Paul Douglas, who after decades of forecasts, is now looking to educate the next generation on what will be its greatest challenge: climate change.

MINNEAPOLIS — As day broke Tuesday, you might have felt like the day was, well, broke. 

We did, so Breaking the News anchor Jana Shortal dialed up long-time KARE 11 meteorologist Paul Douglas.

"Jana, we are supposed to earn our springs in Minnesota," Douglas said.

That's one way to say that we're in spring training.

"A year ago, it was 85 [degrees] and I'm just happy and proud to be living in a place where one year it can be 85, and the next year it can be 35. It makes life interesting, all the variety," Douglas said.

This spice-of-life mode of thinking comes from a man, who after decades of forecasts, is now looking to educate the next generation on what will be its greatest challenge: climate change.

To do that, Douglas wrote a book for young kids called, "A Kid's Guide to Saving the Planet: It's not Hopeless and We're Not Helpless."

"We are called to be stewards, and this is Stewardship 101," Douglas said. "I wanted to write a book for my grandson, for your child — for viewers who are watching for their kids and grandkids — that is hopeful, upbeat, life-affirming."

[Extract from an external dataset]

Crystal  System  Method  Remark  Bond cleavage energy at 0 K [eV]
the gas-phase dissociation Mg(OEt) → Mg + OEt  -  B2GP-PLYP-D3(BJ)//ωB97X-D3(BJ)  not checked against measurements; a structure keeps a stray imaginary mode  2.54
the gas-phase dissociation EtCOOH → CH3CH2CO + OH  parent molecule: propionic acid  CCSD(T)//ωB97X-D3(BJ)  not checked against measurements  4.63
reaction POBr(g) → PBr(g) + O(g)  -  B2GP-PLYP-D3(BJ)//ωB97X-D3(BJ)  not checked against measurements  6.36
gas-phase dissociation FeCp(OH) → Fe(OH) + Cp  -  PBE0-D3(BJ)//ωB97X-D3(BJ)  not checked against measurements; a ground state's spin is unsure  3.54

In words and illustration, Paul has penned a primer for kids ages 8 to 13 in a way they can understand — and act.

"This is about climate change, but its also about air pollution, water pollution, plastic pollution, and young people really leading the way into a cleaner, more sustainable future," he said.

But are kids too young to dive into something so big? Paul doesn't think so.

"They are already stepping up — inventing new things, new ways of looking at the world, recycling clothing...it's a long list, so I wanted kids to be hopeful and optimistic that they are gonna figure this out, things will get better," Douglas said. "There's a lot of climate anxiety out there, and my goal was to try to address that head on, and focus as much on solutions as the science itself."

Paul describes himself as a "naive optimist" at times, but not when it comes to the next greatest generation. He really believes they've got this.

"I just wanted to encourage our kids and our grandkids not to be afraid. Start young; you don't have to wait until you are an adult. Adults have done a pretty good job screwing things up," Douglas said, adding, "I think young people have a chance to make things better — clean sheet of paper. Is there a smarter way to move forward?"